Is transfer fair?
What are the implications of the unfair terms in the 1999 Consumer Contracts Regulations 1999 for the stock transfer process? I understand that the Office of Fair Trading has persuaded Blyth Valley council and the Cosmopolitan Housing Association to amend various clauses in their tenancy agreements, including rent increase clauses. The transfer guidance fails to mention these regulations. What should a local authority do if it thinks existing clauses in its tenancy agreement are contrary to the CCR? Should secure tenants be able to get advice from the independent tenants' adviser on whether their proposed assured tenancy agreement complies with the CCR? What are the risks of a legal challenge under the Human Rights Act?

Yes, yes and yes. Yes, the unfair contract terms in the CCR do apply to tenancy agreements. Yes, the Housing Transfer Guidelines expect post-transfer tenancy agreements to preserve tenants' pre-transfer rights, but taking out terms that might be considered unfair under the CCR will improve rather than harm tenants' rights. And yes, if a local authority suspects the terms of its secure tenancy are unfair, it should look to amend them. If they do not, then the advisers to the landlord taking a stock transfer will probably raise this when negotiating the new tenancy.

As to the application of the Human Rights Act, if the issue is covered by the CCR then the Human Rights Act is unlikely to impinge, although possession action on the basis of an unfair tenancy obligation could result in a challenge under the Human Rights Act and the regulations.
Nick Billingham: partner, Devonshires

Water bill bother
Our housing co-op paid water bills for only one property for some years, presuming it to be rates for the whole co-op.

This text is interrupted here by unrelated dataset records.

| compound | space group | system | expt. | theory | remark | result |
|---|---|---|---|---|---|---|
| Na2BaCuGaSi3 | Pmn21 | - | - | r2SCAN | - | bulk modulus 36 GPa |
| monoclinic aluminum oxide (Al2O3) | C2/c, monoclinic | (111) face | Al2O3 (phase not stated): mean surface energy = 0.905 J/m² (face) | PBEsol | - | surface energy 1.4 J/m² |
| Ba2PdPt | P-3m1 | (10-12) surface | - | r2SCAN | - | surface energy 0.6 J/m² |
| monoclinic Gd1 Hf3 O24 Ta1 Ti7 | Pm, monoclinic | - | - | r2SCAN | the magnetic order is undecided | net moment 0.2 μB per atom |
| KLa2Te3 | Immm | (130) surface | - | r²SCAN+rVV10 | - | surface energy 0.5 J/m² |
| LaAgAl3 | I4mm | (001) surface | - | r2SCAN | - | surface energy 1.3 J/m² |
| monoclinic calcium lanthanum hafnium oxide (CaLa2HfO6) | P2_1/c, monoclinic | - | - | r²SCAN+U, scaled to measurement | - | energy of Mn²⁺'s emission from r2SCAN+U 1.89 eV |
| rhombohedral Be4 C2 N1 Sc1 | R3m, rhombohedral | - | - | HSE06 | - | computed least direct gap 2.70 eV |
| trigonal Bi2 Mn1 O14 Se2 Te1 (0001) surface | P-31c, trigonal | - | - | HSE06, as a correction to r²SCAN+rVV10 | - | ionisation energy by HSE06 10.34 eV; electron affinity by HSE06 at the most stable face 7.23 eV |
| Sc5Se4S | I4/m | - | - | r2SCAN | - | shear modulus 49 GPa; Young's modulus 123 GPa |
| rhombohedral Cl4 I2 La1 Y1 | R32, rhombohedral | - | - | r²SCAN+U ΔSCF, scaled to measurement | - | estimated energy of Ce³⁺'s lowest 4f-5d absorption 3.19 eV |
| tetragonal thorium palladium germanide (ThPd2Ge2) | I4/mmm, tetragonal | - | - | r2SCAN | - | net moment 0.0 μB per atom |
| orthorhombic tantalum molybdenum sulfide (Ta5Mo5S2) | Immm, orthorhombic | - | - | r²SCAN+rVV10 | - | net moment 0.0 μB per atom |
| L21 Co2VSn | - | - | - | r2SCAN | - | density 8.95 g/cm³; energy above competing phases -2 meV/atom; cohesive energy 4.43 eV/atom; states at Fermi level 0.91 per eV per atom |
| tetragonal actinium copper silicide (Ac3Cu4Si4) | P-4m2, tetragonal | - | - | r2SCAN | - | volume 21 Å³ per atom |
| triclinic C1 Mn12 P23 | P1, triclinic | - | - | r2SCAN | - | volume 14 Å³ per atom |
| CoGeTeO6 | P42nm | - | - | r²SCAN+U | - | bulk modulus 209 GPa |
| monoclinic gold aluminum fluoride (AuAlF8) | P2_1, monoclinic | - | - | r²SCAN+rVV10 | - | energy of formation -2.1 eV per atom |
| rhombohedral copper chromium oxide (CuCrO2) | R-3m, rhombohedral | - | bulk modulus = 156.7 GPa (powder, high-pressure X-ray diffraction) | r²SCAN+U | - | bulk modulus 174 GPa |
| cubic O12 Sb4 Si3 | I-43d, cubic | - | - | HSE06 | - | computed band gap 5.4 eV |
| Pa4N5Te3 | I4/mmm | - | - | r2SCAN | - | density 9.42 g/cm³; energy above competing phases 11 meV/atom; cohesive energy 6.42 eV/atom; states at Fermi level 0.19 per eV per atom |
| monoclinic titanium vanadium telluride (TiVTe4) | P2/m, monoclinic | - | - | r²SCAN+D4 | - | exfoliation energy 18.1 meV/Å²; exfoliation energy without the dispersion term 5.8 meV/Å² |
| orthorhombic copper fluoride (CuF2) | Pnnm, orthorhombic | - | CuF2 (P21/c): volume = 11.57 Å³/atom (diffraction) | r²SCAN+rVV10 | - | volume 12 Å³ per atom |
| rhombohedral O11 S2 Sb2 | R32, rhombohedral | - | - | r²SCAN+rVV10 | - | bulk modulus 48 GPa |
| Ta5W17GeSb | I4mm | (001) surface | - | RPBE | - | adsorption energy of O by RPBE 0.02 eV |
| AgAsO2F2 | Cmmm | (010) surface | - | r2SCAN | - | surface energy 0.3 J/m² |
| orthorhombic niobium tin selenide (Nb6SnSe) | Pmma, orthorhombic | - | - | r2SCAN | - | computed band gap 0.0 eV |
| Ni2SnSb | P-6m2 | - | - | r²SCAN+rVV10 | - | density 8.85 g/cm³; energy above competing phases -10 meV/atom; cohesive energy 4.30 eV/atom; states at Fermi level 0.48 per eV per atom |
| tetragonal cesium zinc bromide (Cs3ZnBr5) | I4/mcm, tetragonal | - | - | HSE06 | - | computed least direct gap 5.00 eV |
| tetragonal actinium indium telluride (AcInTe) | P4/nmm, tetragonal | - | - | PBEsol | - | net moment 0.0 μB per atom |
| rhombohedral aluminum titanium vanadium oxide (Al2TiV3O8) | R-3m, rhombohedral | neutral O-site vacancy, O-rich | - | r2SCAN | - | defect formation energy 6.0 eV |
| rhombohedral Au3 S3 Sb1 | R3c, rhombohedral | - | - | r2SCAN | - | energy of formation -0.2 eV per atom |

Later, Thames Water realised its error and issued backdated bills for other tenants. Those who avoided meeting the water board did not receive a bill at the time. The finance worker and the treasurer decided to get all members to agree that the co-op paid all the backdated bills up to the date that it paid the bill for that one property. The treasurer got everyone's agreement and informed the finance worker that all was well. A statement was written to represent the co-op's actions. This statement supported the accounts to the auditors for that year. A year later, one of the tenants who avoided meeting the water board has finally been reached by it but received a bill only for the current year – that is, not backdated. She insists she was never privy to the conditions of the arrangement that were in the statement that went to the auditors and that her understanding was that the co-op would pay everyone's first bill. Her bill is outside the period that the co-op's payments were made but has now been paid, on her insistence. The statement that went to the auditors was not signed by members. Was she right? If not, what should the co-op do?

You need to look at two things. How was the decision made that the co-op would meet water bills up to a certain point? If the rules were followed then it will bind her, unless it conflicts with her tenancy agreement.

The second issue is the tenancy agreement. Does it say the landlord will pay water charges, or collect them for the water company? If it does not, then she is liable for her charges. The co-op made an agreement to meet certain old water charges but otherwise tenants must pay their own. If the tenancy agreement says nothing, then that would mean tenants should be paying their own bills, unless there is some form of collective meter. If her tenancy agreement says the landlord is to pay water charges, then the co-op will have to pay them (and for other tenants as well) until you change the tenancy agreement.

You may want to try to resolve the dispute in a general meeting.